My view from room 629 at the Dubai Duty Free-owned Jumeirah Creekside Hotel has become a familiar one down the years. Beyond the non-stop rush of traffic below me, the glorious expanse of the Dubai Creek Golf & Yacht Club with its stunning Sydney Opera House-like clubhouse beckons like the sirens in Ulysses.

Like Homer’s hero, I’m better off resisting the temptation, for having played there on numerous occasions, I (or at least my golf ball) have indeed ended up on the treacherous rocks (as in the ones that run along the edge of the Dubai Creek) or my hopes of sporting glory sunk without trace in the shimmering blue waters beyond.

Indeed, today my business partner Dermot Davitt along with a host of industry executives of various levels of golfing talent is out on that very same course, completing the two-day Dubai Duty Free Golf World Cup that started yesterday at the Emirates Golf Club Faldo Course.

Despite my almost definitive lack of golfing aptitude, it would be good to join them. Alas ‘the website that never sleeps’ has tightened its already insomniac grip on me of late and these are hours I cannot afford away from my Interim Bureau.

The Moodie Davitt Report chose ‘Straight and True’ as the tagline for our sponsorship of the golf carts on day one, the mantra being the antithesis of almost every golf shot I have played in my life. Dermot ‘Divot’, as he is known in these parts having won the event in 2013 – and having come tantalisingly close last year – is a completely different proposition, however, so don’t be surprised to see him making our own headlines by this evening.

A clear case of putting the cart before the course

This is my final trip of a hectic year, one that will have taken me through Hong Kong International, DXB, Bahrain International, Heathrow and Hamad International airports, all outstanding gateways at various points in their respective travel recoveries. Hong Kong International Airport (HKIA) has suffered more and for longer than the others but it is really bursting back into life now.

Since my last flight out of HKIA in late October, the Chanel, Hermès and Louis Vuitton boutiques have opened as has the outstanding Hennessy boutique by the main Duty Zero by cdf store, all welcome signs of an accelerating, though still fledgling, travel recovery. A big shout out to the lovely staff at Hermès and Louis Vuitton who showed me around.

The team at Hermès even presented with me two beautifully iced, horse-shaped Hermès cookies (a nod to the brand’s popular leather charms) in a resplendent orange gift bag as thanks for my interest. That’s what I call the human touch from a brand that is practically synonymous with it.

Alas with Chanel I wasn’t allowed to take pictures inside (I was told I would have to contact head office for approval –It’s a shop for goodness sake, not Fort Knox) but you can see from my exterior shots that it too is a very striking addition to HKIA’s luxury line-up.

It was wonderful to see the superb Hennessy boutique – to me, one of the finest attractions in the travel retail wines & spirits sector – open again at Duty Zero by cdf. Welcome back, you’ve been away too long.

++++++++++

Exercise instructions:
- 1) Which airports does the travel column say this final trip of the year will have taken the writer through? List all of them.
- 2) Does each of these statements agree with the travel column? Reply yes or no to each and quote the words that decide it.
(a) The Dubai Duty Free Golf World Cup lasts two days.
(b) The writer was allowed to take pictures inside the Chanel boutique.
(c) The Hermès team gave the writer three cookies.

Exercise data:
++++++++++

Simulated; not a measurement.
{"material": "amorphous Si₁₇Te₅₆Se₂₇", "family": "infrared chalcogenide glasses", "design": {"base": "Te", "second": "Se", "second_percent": 27, "third": "Si", "third_percent": 17, "fourth": null, "fourth_percent": 0}, "nominal_atomic_percent": {"Se": 27.0, "Si": 17.0, "Te": 56.0}, "method": "One cell of this glass, which learned potentials quenched from the melt and DFT then relaxed. One cell's values scatter about the glass's. The melts were cooled under a load, which was chosen to bring six trial glasses near their measured densities. So fast a quench leaves more disorder than a real glass has, and the composition may really crystallise or unmix. VASP then calculated the cells in r²SCAN+rVV10 at one k-point, without spin. A cell counts as relaxed if no force is over 0.15 eV/Å. A learned potential proposes how the ions follow a strain or a field, and directions in which it slides are pinned. That can leave one cell's modulus a fifth too high. The moduli are Voigt's averages, an upper bound. Neighbours are counted within 0.4 Å of the sum of their covalent radii but not across four-membered rings, and their means are over the atoms. The mean bond length averages each kind of bond's median. The formation energy is from the elements' crystals and molecules, whose runs had their own cutoff and k-meshes, with no correction. The electrons' responses are plain r²SCAN's. The spectrum is of independent electrons on a finer mesh, with the empty bands raised by HSE06's shift. Tauc's line is fitted where α is 100,000 to 400,000 per cm. The index is at 1550 nm, from that spectrum alone. The index leaves out the defects' absorption, below the Tauc gap or under 0.25 eV in r²SCAN. A nearly gapless cell's index can be a fifth from the others'.", "check_against_measurements": {"summary": "Against measurements on chalcogenide films and glasses, this method's mean error, and its root-mean-square error in a change, were: density 3% low and 4% (32 cases, and 1 with no value); Young's modulus 14% low and 20% (32 cases); index 7% high and 11% (18 cases); dielectric constant κ 4% high and 24% (8 cases, and 2 with no value); Tauc gap 22% low and 29% (27 cases). Over amorphous materials of all sorts, they were 1% high and 2% for 50 bond lengths, and 1% high and 13% for 53 coordination numbers. Between like materials the Tauc gap did no better than predicting no change. There were too few cases to judge dielectric constant κ. No formation energy or thermal conductivity was compared.", "properties": {"density": {"bar": "met", "least_change_taken_as_resolved": "10%"}, "Young's modulus": {"bar": "missed, with an error in a change of 20%, against a bar of 13% and 44% for predicting no change", "least_change_taken_as_resolved": "22%"}, "refractive index": {"bar": "missed, with an error in a change of 11%, against a bar of 3.5% and 22% for predicting no change", "least_change_taken_as_resolved": "13%"}, "mean bond length": {"bar": "missed, with an error in a change of 2.7% among films, against a bar of 2% and 22% for predicting no change", "least_change_taken_as_resolved": "4%"}, "mean coordination number": {"bar": "missed, with an error in a change of 13% (15% among films), against a bar of 10% and 69% for predicting no change", "least_change_taken_as_resolved": "17%"}}, "failed": {"Tauc gap, between like materials": "an error in a change of 29%, against a bar of 9% and 24% for predicting no change"}}, "atoms_in_the_cell": {"Se": 27, "Si": 17, "Te": 56}, "density_g_per_cm3": 4.737, "youngs_modulus_gpa": 17.661, "mean_coordination": 2.46, "mean_bond_length_angstrom": 2.557, "formation_energy_ev_per_atom": -0.081, "bulk_modulus_gpa": 14.182, "shear_modulus_gpa": 6.832, "failures": [], "structure_from_the_learned_potential": {"cubic_cell_side_angstrom": 15.041, "positions_angstrom": {"Se": [[2.818, 10.729, 5.978], [3.39, 6.441, 11.985], [7.67, 6.627, 7.108], [5.293, 12.418, 3.678], [3.013, 2.178, 6.674], [8.355, 6.971, 14.05], [4.889, 8.658, 3.417], [0.781, 11.721, 9.007], [6.485, 11.299, 9.718], [4.529, 13.9, 11.578], [3.552, 8.975, 9.005], [4.351, 5.531, 7.808], [1.312, 4.393, 9.248], [7.308, 0.976, 12.958], [3.98, 1.364, 14.308], [3.906, 13.692, 7.898], [4.123, 2.564, 10.29], [6.626, 7.773, 10.601], [10.098, 4.151, 12.722], [8.066, 10.206, 12.876], [10.712, 0.739, 11.656], [0.918, 8.975, 11.371], [6.466, 4.437, 12.023], [6.035, 7.282, 14.41], [4.284, 10.116, 12.515], [10.296, 12.675, 10.071], [0.89, 14.159, 6.334]], "Si": [[1.334, 9.501, 9.169], [6.368, 10.412, 3.618], [6.321, 9.847, 11.476], [6.65, 13.153, 11.061], [5.647, 6.535, 12.278], [3.296, 3.623, 8.432], [1.864, 2.685, 10.667], [8.11, 4.745, 13.599], [11.11, 13.551, 12.034], [5.39, 14.874, 13.457], [2.307, 0.282, 7.771], [6.211, 4.929, 6.602], [7.139, 13.543, 4.485], [2.106, 12.386, 7.259], [3.163, 8.594, 11.221], [7.711, 12.458, 13.128], [9.768, 14.886, 9.745]], "Te": [[8.048, 10.625, 1.739], [9.375, 4.815, 4.108], [11.245, 7.28, 11.522], [5.701, 4.614, 4.183], [7.71, 12.543, 6.721], [7.38, 3.779, 0.768], [12.015, 9.533, 10.145], [13.826, 11.471, 5.407], [11.716, 4.799, 7.077], [9.138, 13.477, 2.922], [7.545, 9.919, 5.808], [0.891, 0.502, 9.868], [12.438, 3.692, 9.619], [13.612, 13.096, 12.268], [13.511, 5.845, 10.953], [13.566, 2.051, 12.285], [12.475, 2.358, 0.086], [0.852, 2.429, 2.3], [7.524, 2.879, 7.269], [2.929, 0.755, 3.155], [13.56, 14.351, 0.248], [13.127, 0.042, 7.593], [8.195, 1.197, 0.374], [9.876, 8.389, 2.187], [11.947, 2.131, 3.002], [7.637, 6.847, 3.198], [13.735, 14.992, 2.98], [2.738, 4.356, 1.653], [9.942, 13.039, 14.186], [14.905, 6.112, 4.137], [0.951, 8.6, 5.443], [1.674, 13.39, 2.975], [11.613, 5.984, 2.977], [9.173, 1.278, 3.6], [14.34, 4.215, 6.038], [11.555, 7.936, 5.939], [1.699, 0.053, 14.199], [11.703, 10.079, 4.091], [11.806, 13.275, 5.956], [14.913, 7.917, 7.906], [2.322, 12.733, 0.349], [6.391, 0.865, 4.736], [0.97, 3.208, 12.963], [2.474, 8.536, 0.025], [13.374, 11.459, 1.168], [2.654, 9.686, 2.503], [15.038, 7.225, 14.964], [11.333, 4.963, 15.005], [10.555, 1.12, 7.742], [10.314, 9.294, 7.989], [13.504, 10.652, 13.532], [8.862, 4.981, 8.713], [13.654, 8.591, 1.88], [2.826, 5.545, 4.114], [6.029, 12.912, 14.943], [7.279, 0.067, 9.578]]}}, "structure_relaxed_by_dft": {"cubic_cell_side_angstrom": 15.066, "positions_angstrom": {"Se": [[3.043, 10.959, 6.208], [3.227, 6.718, 12.27], [8.108, 6.528, 6.894], [5.452, 12.094, 3.724], [3.06, 2.455, 6.54], [8.431, 7.015, 13.877], [5.214, 8.329, 3.67], [0.994, 12.108, 9.242], [6.351, 11.355, 9.737], [4.422, 14.024, 11.607], [3.401, 9.033, 9.181], [4.501, 5.767, 7.59], [1.354, 4.786, 9.047], [7.162, 1.163, 12.896], [3.869, 1.346, 14.52], [3.935, 14.067, 7.899], [4.01, 2.787, 10.153], [6.45, 7.824, 10.71], [9.721, 4.138, 11.849], [8.028, 10.332, 12.91], [10.757, 0.765, 11.404], [0.861, 9.409, 11.634], [6.015, 4.524, 12.356], [6.177, 7.475, 14.575], [4.307, 10.327, 12.632], [10.247, 12.659, 10.034], [0.93, 14.318, 6.272]], "Si": [[1.271, 9.839, 9.406], [6.626, 10.118, 3.856], [6.27, 9.938, 11.526], [6.533, 13.218, 11.071], [5.499, 6.735, 12.515], [3.339, 3.948, 8.284], [1.74, 2.999, 10.43], [8.106, 4.832, 13.198], [11.057, 13.632, 11.961], [5.3, 15.035, 13.449], [2.282, 0.576, 7.622], [6.51, 4.944, 6.747], [7.128, 13.413, 4.56], [2.172, 12.669, 7.358], [3.05, 8.845, 11.414], [7.663, 12.582, 13.109], [9.731, 14.856, 9.579]], "Te": [[8.193, 10.529, 1.926], [10.06, 4.754, 4.068], [11.142, 7.363, 11.474], [6.166, 4.291, 4.325], [7.815, 12.549, 6.805], [8.305, 3.911, 0.537], [12.304, 9.455, 10.047], [14.131, 11.311, 5.32], [11.806, 4.888, 7.551], [9.062, 13.694, 2.947], [7.576, 9.83, 6.197], [0.692, 0.864, 9.594], [12.737, 3.736, 9.911], [13.504, 13.047, 12.364], [13.455, 5.874, 11.539], [13.684, 1.945, 12.437], [12.462, 2.066, 0.031], [1.243, 1.486, 3.308], [7.437, 3.259, 8.402], [3.174, 14.567, 3.037], [13.18, 14.092, 0.476], [12.931, 15.036, 7.232], [7.858, 1.211, 0.401], [10.01, 8.383, 2.042], [11.69, 1.996, 3.068], [7.869, 6.417, 3.352], [13.286, 14.757, 3.187], [1.68, 3.783, 1.814], [9.85, 13.271, 14.128], [14.854, 6.371, 4.607], [1.325, 8.877, 5.723], [1.328, 12.584, 2.227], [11.959, 5.735, 2.287], [8.654, 1.394, 3.608], [13.95, 4.075, 5.94], [11.575, 7.917, 5.917], [1.596, 0.175, 14.032], [12.002, 9.775, 3.833], [11.992, 13.08, 5.442], [14.703, 8.563, 7.985], [2.033, 12.614, 14.596], [6.163, 0.643, 4.866], [0.938, 3.467, 12.794], [2.976, 8.751, 0.177], [13.613, 11.006, 0.97], [3.163, 9.762, 2.678], [0.746, 7.042, 14.978], [11.377, 4.722, 14.819], [10.381, 1.017, 7.477], [10.509, 9.492, 7.904], [12.795, 10.569, 13.358], [8.94, 5.453, 9.315], [14.173, 8.284, 1.722], [2.333, 5.459, 3.879], [6.084, 13.187, 15.018], [7.223, 0.011, 9.523]]}}, "run_times": ["melt and quench on a learned NEP in LAMMPS, and an anneal on PET-MAD-S 1.6, 6 runs (100 atoms): 950 to 992 s each on 4 vCPUs (AMD EPYC, Intel Xeon).", "r²SCAN+rVV10 relaxation in VASP, 6 runs (100 atoms): 399 to 1,802 s each on 16 vCPUs (AMD EPYC, Intel Xeon).", "r²SCAN response to a field in VASP (100 atoms): 7,411 s on 16 vCPUs (AMD EPYC).", "r²SCAN+rVV10 force constants in VASP (100 atoms): 712 s on 16 vCPUs (AMD EPYC).", "r²SCAN+rVV10 elastic constants in VASP, 6 runs (100 atoms): 822 to 1,998 s each on 16 vCPUs (AMD EPYC, Intel Xeon).", "HSE06 levels in VASP, 4 runs (100 atoms): 154 to 464 s each on 16 vCPUs (AMD EPYC, Intel Xeon).", "r²SCAN optical spectrum in VASP, 4 runs (100 atoms): 406 to 1,282 s each on 16 vCPUs (AMD EPYC).", "r²SCAN response to a field in VASP, with no result, 3 runs: 55 to 5,116 s each on 16 vCPUs (AMD EPYC)."]}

++++++++++

Task-by-task outputs:
- 1)
- Hong Kong International
- DXB
- Bahrain International
- Heathrow
- Hamad International

- 2)
(a) Yes: "the two-day Dubai Duty Free Golf World Cup"
(b) No: "Alas with Chanel I wasn’t allowed to take pictures inside"
(c) No: "two beautifully iced, horse-shaped Hermès cookies"